Josef Smetanka

Posted on Feb 1

Why your system can be 100% up and still completely broken

#distributedsystems #observability #reliability #sre

Your monitoring is green.
99.99% uptime.
Health checks passing.
No alerts.

Then support starts forwarding screenshots from users:

“I paid, but my order says cancelled.”
“The price changed after checkout.”
“It said in stock. Then refund.”

Welcome to a harsh truth engineers eventually learn:

Uptime measures server liveness.
Users care about state correctness.

And those are very different things.

The illusion of “up”

Most systems monitor process health:

HTTP 200 OK

But a distributed system can respond perfectly while being completely wrong.

Examples:

API returns 200 with stale data
Writes succeed but never reach downstream systems
Auth works, but data permissions are wrong
Checkout returns success, but payment never captured
Stock shows available, but orders already consumed it elsewhere

The system is alive.
The truth inside it is dead.

The real failure class: state drift

Most “it's up but broken” incidents are not crashes.
They’re state divergence problems.

Systems look healthy because:

CPU OK
DB reachable
Services responding

But internally:

caches out of sync
queues lagging
partial writes
retries overwriting newer state
external APIs delayed
eventual consistency biting you

Your monitoring says “system operational”.
Reality says “state is no longer trustworthy.”

That’s not downtime.
That’s silent correctness failure — much worse.
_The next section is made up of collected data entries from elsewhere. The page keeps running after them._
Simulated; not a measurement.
{"formula": "Ca2CrN3", "space_group": "P-1", "property": "effective masses", "method": {"name": "r²SCAN without spin–orbit coupling or phonons, as the bare bands' conductivity masses, averaged over each edge's carriers at 300 K", "program": "The DFT code and BoltzTraP2 26.3.1", "known_error": "We have no test on the edges of a gap that may lie between d levels, whose masses depend strongly on the functional."}, "notes": ["A carrier's mass is the harmonic mean over directions.", "The distance to the next band is the least at one k-point, among the states within 0.1 eV of the edge.", "Coordinates of k are in the reciprocal axes of the conventional cell."], "caution": "Some of these results are doubtful; see the notes after them.", "structure": {"cell": {"a": 5.528, "b": 5.698, "c": 6.299, "alpha": 72.66, "beta": 67.86, "gamma": 63.79}, "sites": [["Ca", "2i", 0.0883, 0.186, 0.1749], ["Ca", "2i", 0.3436, 0.5522, 0.301], ["Cr", "2i", 0.3546, 0.0592, 0.6885], ["N", "2i", 0.1083, 0.3658, 0.7456], ["N", "2i", 0.3093, 0.9001, 0.4922], ["N", "2i", 0.406, 0.8289, 0.9248]], "relaxed_in": "r²SCAN", "starting_structure": "a measured one from the Crystallography Open Database"}, "values": {"electron_mass_mₑ": 1.8, "electron_masses_by_direction_mₑ": {"at 35° from the normal to the ab plane": 1.0, "at 24° from a": 2.2, "at 35° from the normal to the ac plane": 4.2}, "electron_density_of_states_mass_mₑ": 3.1, "effective_density_of_conduction_states_at_300_K_per_cm3": 1.4e+20, "conduction_bottom_at": "near k = (0.09, −0.2, 0.2)", "distance_to_the_next_conduction_band_eV": 0.49, "hole_mass_mₑ": 3.0, "hole_masses_by_direction_mₑ": {"at 45° from the normal to the ab plane": 1.9, "at 24° from the normal to the bc plane": 4.0, "at 23° from c": 4.1}, "hole_density_of_states_mass_mₑ": 4.2, "effective_density_of_valence_states_at_300_K_per_cm3": 2.2e+20, "valence_top_at": "near k = (0.13, 0.43, −0.09)", "distance_to_the_next_valence_band_eV": 1.08}, "ground_state": {"method": "r²SCAN", "program": "dft", "energy_above_hull_meV_per_atom": 0, "magnetic_order": "none"}, "notes_on_the_results": {"notes": ["The gap of these bands, 1.02 eV, is well under HSE06's with spin–orbit coupling, 2.04, but HSE06 can overstate the gaps of such compounds, so either may be the nearer.", "The remaining notes are on the crystal's structure and ground state.", "At its size, the gap in r²SCAN is typically 20 to 40% too narrow, by our tests, and can be under half the real one."]}, "run_times": {"this_property": ["r²SCAN single point with band energies, 5 runs (12 atoms, 60 k-points): from 9 s (bands at 170 k-points) to 12 s (bands at 320 k-points) on 16 vCPUs, summing to 54 s.", "r²SCAN single point with band energies (12 atoms, 60 k-points, bands at 2 k-points): 5 s on 4 vCPUs (AMD EPYC).", "BoltzTraP2, band interpolation and Boltzmann transport (12 atoms, 3 bands, 686 irreducible k-points): 10 s on 4 vCPUs (Intel Xeon).", "Together these used 15 vCPU-minutes."]}}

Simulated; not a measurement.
{"formula": "Li4VTe3O12", "space_group": "P2", "property": "band gap", "method": {"name": "HSE06, without phonons or spin–orbit coupling, but for the values that name the coupling", "program": "dft", "known_error": "In our tests on seven magnetic oxides of Ti or V, HSE06's gap was 0.9 to 2.2 eV wider than the measured one."}, "notes": ["Whether the gap is direct is judged in the zone of the magnetic cell, which is twice as large as the crystal's primitive cell and folds its bands.", "HSE06 can hold up moments and open a false gap in a compound that is really a metal, as many with one d electron or a mixed valence are.", "That is with the moments along c, and is only an estimate, since a magnet's band edges may be other states in the two methods.", "The remaining notes are on the crystal's structure and ground state.", "r²SCAN can choose the wrong magnetic order, or give one to a crystal that really has none."], "structure": {"cell": {"a": 4.961, "b": 8.752, "c": 5.117, "beta": 94.59}, "sites": [["Li", "1a", 0, 0, 0], ["Li", "1b", 0, 0.3951, 0.5], ["Li", "1c", 0.5, 0.8191, 0], ["Li", "1d", 0.5, 0.5265, 0.5], ["V", "1a", 0, 0.5885, 0], ["Te", "1b", 0, 0.7659, 0.5], ["Te", "1c", 0.5, 0.2943, 0], ["Te", "1d", 0.5, 0.0922, 0.5], ["O", "2e", 0.1947, 0.5963, 0.6845], ["O", "2e", 0.2152, 0.7396, 0.2001], ["O", "2e", 0.2102, 0.9121, 0.6977], ["O", "2e", 0.265, 0.4406, 0.1418], ["O", "2e", 0.282, 0.1357, 0.1454], ["O", "2e", 0.294, 0.2677, 0.6627]], "relaxed_in": "r²SCAN", "starting_structure": "a calculated one from the Alexandria database"}, "values": {"band_gap_eV": 2.35, "gap_type": "indirect", "least_direct_gap_eV": 2.42, "band_gap_with_spin_orbit_eV": 2.35, "sizes_of_the_largest_moments_within_atomic_spheres_μB": {"V": 0.8}}, "ground_state": {"method": "r²SCAN", "program": "dft", "energy_above_hull_meV_per_atom": 71, "band_gap_eV": 0.8, "band_gap_with_spin_orbit_eV": 0.8, "magnetic_order": "antiferromagnetic"}, "notes_on_the_results": {"notes": ["Spin–orbit coupling doesn't change the gap in r²SCAN on this structure, and so is taken not to change HSE06's.", "The remaining notes are on the crystal's structure and ground state.", "Another structure of this formula, one from the Materials Project in space group P1, lies 6 meV per atom below the crystal."]}, "run_times": {"this_property": ["HSE06 single point with band energies (40 atoms, 20 k-points, bands at 5 k-points, spin-polarised): 2.8 min on 16 vCPUs (Intel Xeon)."]}}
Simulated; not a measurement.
{"series": "The I2 stacking fault on (0 0 0 1) in hcp Re, by biaxial strain", "what_changes": "the biaxial strain", "about": "These values are gathered from the members' own records, and the series may have further members that aren't given here. A pair of members is compared in the methods that have both. The methods disagree on it if two put it in opposite orders, each by more than any stated margin, and it's otherwise too close to tell if one is within that margin. Signs are counted likewise. A percentage is null where the mean size is within the margin. Agreement between methods doesn't show that they're right.", "quantities": [{"quantity": "the fault's energy, in mJ/m²", "methods_and_checks": [{"for": ["−2% of biaxial strain", "+2% of biaxial strain"], "about": "r²SCAN relaxed a member in the DFT code, with plane waves and PAW, and any other functional is a single point on that structure, scaled to its own volume but for HSE06 and TASK. The strain lies in the fault's plane, and the crystal is free along the normal. Against measured intrinsic faults in eight fcc metals, three of them from compilations, the median error was 7% (11 mJ/m²) in r²SCAN, 9% in PBEsol and 21% in RPBE. Other stackings weren't checked, nor any hcp metal but Co. The effect of strain or of carriers hasn't been checked against measurements."}, {"for": ["none"], "about": "r²SCAN relaxed a member in the DFT code, with plane waves and PAW, and any other functional is a single point on that structure, scaled to its own volume but for HSE06 and TASK. Against measured intrinsic faults in eight fcc metals, three of them from compilations, the median error was 7% (11 mJ/m²) in r²SCAN, 9% in PBEsol and 21% in RPBE. Other stackings weren't checked, nor any hcp metal but Co."}], "members": [{"member": "−2% of biaxial strain", "r2SCAN": 208.0, "PBEsol": 226.0, "RPBE": 205.0, "LDA": 236.0}, {"member": "none", "r2SCAN": 201.0, "PBEsol": 221.0, "RPBE": 200.0, "LDA": 233.0}, {"member": "+2% of biaxial strain", "r2SCAN": 195.0, "PBEsol": 218.0, "RPBE": 197.0, "LDA": 233.0}], "agreement": {"margin": 2.0, "all methods": {"on_each_member's_sign": {"agree": 3, "disagree": 0}, "on_each_pair's_order": {"agree": 2, "disagree": 0, "too_close_to_tell": 1}}, "PBEsol against r2SCAN": {"on_each_member's_sign": {"agree": 3, "disagree": 0}, "on_each_pair's_order": {"agree": 3, "disagree": 0}, "mean_difference": 20.3, "mean_absolute_difference_as_percent_of_the_mean_size": 10.1, "mean_absolute_difference_in_changes_between_members_as_percent_of_their_mean_size": 38.5}, "RPBE against r2SCAN": {"on_each_member's_sign": {"agree": 3, "disagree": 0}, "on_each_pair's_order": {"agree": 3, "disagree": 0}, "mean_difference": -0.667, "mean_absolute_difference_as_percent_of_the_mean_size": 1.0, "mean_absolute_difference_in_changes_between_members_as_percent_of_their_mean_size": 38.5}, "LDA against r2SCAN": {"on_each_member's_sign": {"agree": 3, "disagree": 0}, "on_each_pair's_order": {"agree": 2, "disagree": 0, "too_close_to_tell": 1}, "mean_difference": 32.7, "mean_absolute_difference_as_percent_of_the_mean_size": 16.2, "mean_absolute_difference_in_changes_between_members_as_percent_of_their_mean_size": 76.9}}}]}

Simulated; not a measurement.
{"formula": "BaRh2SnAs", "space_group": "I4mm", "property": "Bader charges", "method": {"name": "r²SCAN, with Bader's analysis of the density", "program": "our DFT code", "known_error": "In our tests on over 100 crystals, our DFT code's and VASP's mean charges of an element differed by 0.01 e in the median, and by about 0.3 e at most, in perchlorates, where our DFT code's match a calculation with all the electrons."}, "notes": ["A Bader charge is not an oxidation state: in a salt it's usually smaller, and in an alloy it also counts how the atoms share the space.", "Our own script averages the atoms' charges, and gives any maximum of the density on a bond between two like atoms of a non-metal or metalloid to those atoms.", "Electrons between the atoms, as in an electride, count as an atom's unless the density has a maximum there.", "The values leave out spin–orbit coupling."], "values": {"mean_charges_e": {"Ba": 1.3, "Rh": -0.45, "Sn": -0.01, "As": -0.38}, "mean_basin_volumes_Å3": {"Ba": 27.6, "Rh": 19.9, "Sn": 27.8, "As": 21.8}}, "structure": {"cell": {"a": 4.166, "c": 13.497}, "sites": [["Ba", "2a", 0, 0, 0], ["Rh", "4b", 0, 0.5, 0.2235], ["Sn", "2a", 0, 0, 0.3416], ["As", "2a", 0, 0, 0.6332]], "relaxed_in": "r²SCAN", "starting_structure": "a calculated one from the Open Quantum Materials Database"}, "ground_state": {"method": "r²SCAN", "program": "our DFT code", "energy_above_hull_meV_per_atom": 0, "magnetic_order": "none"}, "run_times": {"this_property": ["Our DFT code, r²SCAN single point with Bader charges (5 atoms, 800 k-points): 25 s on 4 vCPUs (AMD EPYC)."]}}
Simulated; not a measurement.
{"formula": "MnCu4Zn", "space_group": "C2/m", "property": "orbital make-up of the electronic states", "method": {"name": "r²SCAN, with Löwdin's projections of the states", "program": "our DFT code", "known_error": "In our tests on 61 crystals, our DFT code and VASP agreed within 0.05 eV on a centre and 1 point on a share nine times in ten, but another choice of orbitals often changes a share by 10 to 60% of itself, and typically moves a centre by 0.1 eV, or by 0.3 for an early metal's d and 0.7 for a metal's p."}, "notes": ["Our DFT code projects the states on free atoms' orbitals, made orthogonal by Löwdin's method, and our own script averages over energy, so counts and shares are approximate.", "A shell's centre is the mean energy of the middle 80% of its filled states, over all its element's atoms, and its marks are the means around their 10% and 90% points. Its count includes its share of the bonds, so a formally empty shell has one too.", "In our tests against measurement (in arXiv:1505.05245 and arXiv:2007.11150), r²SCAN put the d states of Zn and Cd 1.6 to 3.2 eV too high.", "Energies are from the Fermi level, and states are counted down to −12 eV, or −17 for Zn 3d. A shell may have gaps between its marks, so its centre is a mean and needn't be a level. Weight in a distant band can pull a mark far out, and the centre too.", "Densities of states are of both spins, and are converged to about 5%, except beside narrow peaks and in dips. Those at the Fermi level are averaged over about 0.1 eV, so beside a steep edge they take in its tail.", "The remaining notes are on the crystal's structure and ground state.", "r²SCAN can give a metal moments that are too large, or that the real one lacks, and can choose the wrong order."], "caution": "Some of these results are doubtful; see the notes after them.", "values": {"filled_shells": {"Mn 3d": {"electrons_per_atom": 5.7, "centre_eV": -3.19, "lower_mark_eV": -5.0, "upper_mark_eV": -1.3}, "Cu 3d": {"electrons_per_atom": 9.8, "centre_eV": -3.25, "lower_mark_eV": -4.6, "upper_mark_eV": -2.2}, "Zn 3d": {"electrons_per_atom": 10.0, "centre_eV": -7.66, "lower_mark_eV": -7.8, "upper_mark_eV": -7.1}}, "states_at_the_fermi_level_per_eV_per_atom": 0.28, "mean_states_per_eV_per_atom_in_ranges_from_the_fermi_level": {"−1.5 to 0 eV": 0.37, "−0.3 to 0 eV": 0.33, "0 to 0.3 eV": 0.26, "0 to 1.5 eV": 0.36}, "shares_at_the_fermi_level_percent": {"Mn 3d": 24, "Cu 3d": 17, "the rest": 59}, "states_at_the_fermi_level_per_eV_per_atom_of_its_element": {"Mn 3d": 0.39, "Cu 3d": 0.07, "Zn 3d": 0.007}}, "structure": {"cell": {"a": 4.427, "b": 7.879, "c": 4.396, "beta": 105.71}, "sites": [["Mn", "2a", 0, 0, 0], ["Cu", "4g", 0, 0.3322, 0], ["Cu", "4h", 0, 0.1704, 0.5], ["Zn", "2d", 0, 0.5, 0.5]], "relaxed_in": "r²SCAN", "starting_structure": "a calculated one from the Alexandria database"}, "ground_state": {"method": "r²SCAN", "program": "our DFT code", "energy_above_hull_meV_per_atom": 33, "magnetic_order": "antiferromagnetic"}, "notes_on_the_results": {"notes": ["Within 1.5 eV of the Fermi level the density of states, per eV and atom and averaged over about 0.1 eV, is highest (0.45) at the lower end of that range. Within 1.5 eV of the Fermi level it is lowest (0.25) at +0.15 eV.", "The rest of the states lies in shells that aren't named, such as most elements' outer s, or in no orbital, as between the atoms. At the Fermi level it is so large that the named shells are a poor description. Most metals' empty p shells aren't projected on, so their neighbours' counts and shares take in part of that weight."]}, "run_times": {"this_property": ["Our DFT code, r²SCAN single point with density of states (12 atoms, 500 k-points, 2,312-point k-mesh for the density of states, spin-polarised): 84 s on 16 vCPUs (Intel Xeon)."]}}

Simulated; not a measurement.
{"formula": "C16H38Cl2CuN6O8", "space_group": "P-1", "property": "band gap", "method": {"name": "HSE06, without phonons or spin–orbit coupling", "program": "dft", "known_error": "In our tests on nine magnetic oxides of copper, HSE06's gap was always wider than the measured one, by 1.4 eV on average."}, "notes": ["The least direct gap is taken within one spin.", "Excitations within a partly filled d shell can absorb light far below this gap.", "Coordinates of k are in the reciprocal axes of the conventional cell.", "The remaining notes are on the crystal's structure and ground state.", "r²SCAN+rVV10 can choose the wrong magnetic order, or give one to a crystal that really has none."], "caution": "The crystal's structure or ground state is in some doubt; see the notes after the results.", "values": {"band_gap_eV": 3.69, "gap_type": "between opposite spins", "valence_top_at": "zone-boundary point k = (0, 0, 0.5)", "conduction_bottom_at": "zone-boundary point k = (0, 0.5, 0)", "least_direct_gap_eV": 4.16, "least_direct_gap_at": "zone-boundary point k = (0.5, −0.5, 0)", "sizes_of_the_largest_moments_within_atomic_spheres_μB": {"Cu": 0.66}}, "structure": {"cell": {"a": 8.092, "b": 8.302, "c": 9.913, "alpha": 93.84, "beta": 95.6, "gamma": 117.04}, "sites": [["N", "2i", 0.0744, 0.1473, 0.8428], ["N", "2i", 0.226, 0.0278, 0.3045], ["N", "2i", 0.2718, 0.1297, 0.0784], ["H", "2i", 0.0112, 0.9392, 0.6849], ["H", "2i", 0.0235, 0.1426, 0.6285], ["H", "2i", 0.0426, 0.2515, 0.8632], ["H", "2i", 0.0896, 0.667, 0.3695], ["H", "2i", 0.1163, 0.3982, 0.4395], ["H", "2i", 0.2651, 0.8233, 0.1881], ["H", "2i", 0.259, 0.2769, 0.2524], ["H", "2i", 0.2628, 0.8317, 0.4961], ["H", "2i", 0.2653, 0.5418, 0.5857], ["H", "2i", 0.3168, 0.1252, 0.8142], ["H", "2i", 0.3361, 0.344, 0.7944], ["H", "2i", 0.3274, 0.0449, 0.0531], ["H", "2i", 0.3166, 0.3902, 0.0439], ["H", "2i", 0.3368, 0.5914, 0.2889], ["H", "2i", 0.3394, 0.4109, 0.4835], ["H", "2i", 0.4545, 0.9786, 0.3095], ["H", "2i", 0.4638, 0.2457, 0.261], ["H", "2i", 0.4933, 0.7352, 0.4325], ["H", "2i", 0.5101, 0.348, 0.0219], ["Cu", "1a", 0, 0, 0], ["C", "2i", 0.0263, 0.9515, 0.2951], ["C", "2i", 0.2399, 0.7601, 0.394], ["C", "2i", 0.2626, 0.4903, 0.4808], ["C", "2i", 0.2806, 0.2293, 0.8542], ["C", "2i", 0.3015, 0.8973, 0.2921], ["C", "2i", 0.3116, 0.1797, 0.2298], ["C", "2i", 0.3443, 0.6465, 0.3945], ["C", "2i", 0.3578, 0.2896, 0.0046], ["O", "2i", 0.0085, 0.708, 0.8984], ["O", "2i", 0.1617, 0.5327, 0.8421], ["O", "2i", 0.1883, 0.7736, 0.716], ["O", "2i", 0.3397, 0.8387, 0.9436], ["Cl", "2i", 0.174, 0.7124, 0.8493]], "relaxed_in": "r²SCAN+rVV10", "starting_structure": "a measured one from the Crystallography Open Database"}, "ground_state": {"method": "r²SCAN+rVV10", "program": "dft", "energy_above_hull_meV_per_atom": 391, "band_gap_eV": 1.64, "magnetic_order": "ferromagnetic", "kind_of_order_is_decided_in_this_method": false}, "notes_on_the_results": {"notes": ["The valence top is in the majority spin, and the conduction bottom in the other.", "The remaining notes are on the crystal's structure and ground state.", "The magnetic order is undecided, since the lowest states are too close to rank with confidence. The spins lie 8.1 Å or more apart and hardly couple, so they would be paramagnetic at all but the lowest temperatures."]}, "run_times": {"this_property": ["HSE06 single point with band energies (71 atoms, 18 k-points, bands at 6 k-points, spin-polarised): 1.7 min on 32 vCPUs (Intel Xeon)."]}}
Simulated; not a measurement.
{"formula": "Ti5Mn4Al", "space_group": "P4/mmm", "property": "electric field gradients and quadrupole couplings", "method": {"name": "r²SCAN", "program": "dft", "known_error": "In our tests on 74 crystals, none a known magnet or with a U, 83 quadrupole couplings lay typically 10% from the measured ones, but small ones can be far off, and in four salts with nearly degenerate d orbitals Fe's Mössbauer splittings were mostly 1.6 to 3 times too large."}, "notes": ["The gradients are for atoms at rest. Vzz is the tensor's principal value of largest size. A coupling is the size of eQVzz/h, for the isotope's tabulated quadrupole moment Q (Stone, IAEA, INDC(NDS)-0833, 2021). A site's number counts its element's sites in the structure's order.", "The gradients are those of the magnetic state, whose order, uneven filling of the orbitals or slight distortion can give a site a gradient or an asymmetry that the structure's symmetry forbids. Where it makes a site's atoms differ, the largest is given. An NQR line leaves out the hyperfine field of that order, which would split it.", "The remaining notes are on the crystal's structure and ground state.", "r²SCAN can give a metal moments that are too large, or that the real one lacks, and can choose the wrong order."], "caution": "The crystal's structure or ground state is in some doubt; see the notes after the results.", "structure": {"cell": {"a": 3.037, "c": 15.271}, "sites": [["Ti", "1a", 0, 0, 0], ["Ti", "2g", 0, 0, 0.2019], ["Ti", "2g", 0, 0, 0.386], ["Mn", "2h", 0.5, 0.5, 0.098], ["Mn", "2h", 0.5, 0.5, 0.2991], ["Al", "1d", 0.5, 0.5, 0.5]], "relaxed_in": "r²SCAN", "starting_structure": "a calculated one from the Alexandria database"}, "values": {"sites": {"Ti1": {"Vzz_1e21_V_per_m2": 1.03, "asymmetry": 0.0, "isotope": "49Ti", "quadrupole_coupling_size_MHz": 6.17, "highest_NQR_line_MHz": 1.32}, "Ti2": {"Vzz_1e21_V_per_m2": -0.68, "asymmetry": 0.0, "isotope": "49Ti", "quadrupole_coupling_size_MHz": 4.09, "highest_NQR_line_MHz": 0.875}, "Ti3": {"Vzz_1e21_V_per_m2": 1.52, "asymmetry": 0.0, "isotope": "49Ti", "quadrupole_coupling_size_MHz": 9.08, "highest_NQR_line_MHz": 1.95}, "Mn1": {"Vzz_1e21_V_per_m2": -0.88, "asymmetry": 0.0, "isotope": "55Mn", "quadrupole_coupling_size_MHz": 7.01, "highest_NQR_line_MHz": 2.1}, "Mn2": {"Vzz_1e21_V_per_m2": 1.88, "asymmetry": 0.0, "isotope": "55Mn", "quadrupole_coupling_size_MHz": 15.0, "highest_NQR_line_MHz": 4.5}, "Al": {"Vzz_1e21_V_per_m2": -0.51, "asymmetry": 0.0, "Vzz_axis": "along c (towards a neighbouring Mn)", "isotope": "27Al", "quadrupole_coupling_size_MHz": 1.8, "highest_NQR_line_MHz": 0.539}}}, "ground_state": {"method": "r²SCAN", "program": "dft", "energy_above_hull_meV_per_atom": 22, "magnetic_order": "ferrimagnetic", "kind_of_order_is_decided_in_this_method": false}, "notes_on_the_results": {"notes": ["By Löwdin's projections, Al's p orbital along the axis of Vzz holds 0.97 electrons, and the two across it 0.86 each on average. These counts move charge from anions to cations, so they compare only between sites with like neighbours, and to about 0.03 electron. In our tests an imbalance of under 0.2 electron followed the gradient poorly.", "At Ti1, Ti2, Ti3, Mn1 and Mn2, a coarser mesh of k-points may change the gradient by up to a quarter, or by 0.04 × 10²¹ V/m² where it is small.", "The remaining notes are on the crystal's structure and ground state.", "The magnetic order is undecided, since the lowest states are too close to rank with confidence."]}, "run_times": {"this_property": ["r²SCAN single point with electric field gradients, 2 runs (10 atoms, spin-polarised): 74 s (2,888 k-points) and 82 s (1,350 k-points) on 16 vCPUs (AMD EPYC).", "r²SCAN single point (10 atoms, 676 k-points, spin-polarised): 31 s on 16 vCPUs (AMD EPYC).", "Together these used 50 vCPU-minutes."]}}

Why uptime is the wrong mental model

Uptime answers:

“Is the machine alive?”

Users ask:

“Did the system do the correct thing?”

Those are different layers:

Layer	What uptime measures	What users experience
Infra	Processes running	Irrelevant
Network	Requests succeed	Still irrelevant
App	Endpoint returns	Still not enough
State	Correct data & side-effects	This is what matters

Most outages today are not infrastructure failures.
They are correctness failures in distributed state.

What you should actually measure

1. Correctness SLIs

Not just response success — result validity.

Did the order actually get created?
Did payment get captured?
Did inventory decrement once, not twice?
Is user data consistent across services?

If the side-effect didn’t happen, the request was a failure — even if it returned 200.

2. End-to-end invariants

Every system has truths that must always hold:

Stock never negative
Order cannot be paid twice
One user = one identity
Total debits = total credits

These invariants breaking is worse than downtime.

3. User-journey success rate

Not “endpoint success”.
Journey success:

Login → Browse → Add to cart → Pay → Order confirmed

If this drops from 98% to 85%, you're broken.
Even if uptime is 100%.

4. Lag and staleness metrics

Distributed systems rot from delay:

queue depth
replication lag
cache age
sync delay between services

Lag is future inconsistency waiting to explode.

The mindset shift

Stop asking:

“Is the system up?”

Start asking:

“Is the system still telling the truth?”

Because modern outages look like this:

No errors
No crashes
No alerts

Just:

refunds
data mismatches
user confusion
support chaos

The worst failures are quiet.

The bottom line

A system that responds but lies is worse than a system that’s down.

Downtime is visible.
Incorrect state is invisible — until money, trust, or data integrity is gone.

Uptime is liveness.
Users care about correctness.

Those are not the same metric.

What’s the worst “everything green, everything wrong” incident you’ve seen?

Top comments (1)

👾 FrancisTRDev 👾 • Feb 3

This is a great post! Even though it is working, it doesn't mean it is truly working as intended! Great work!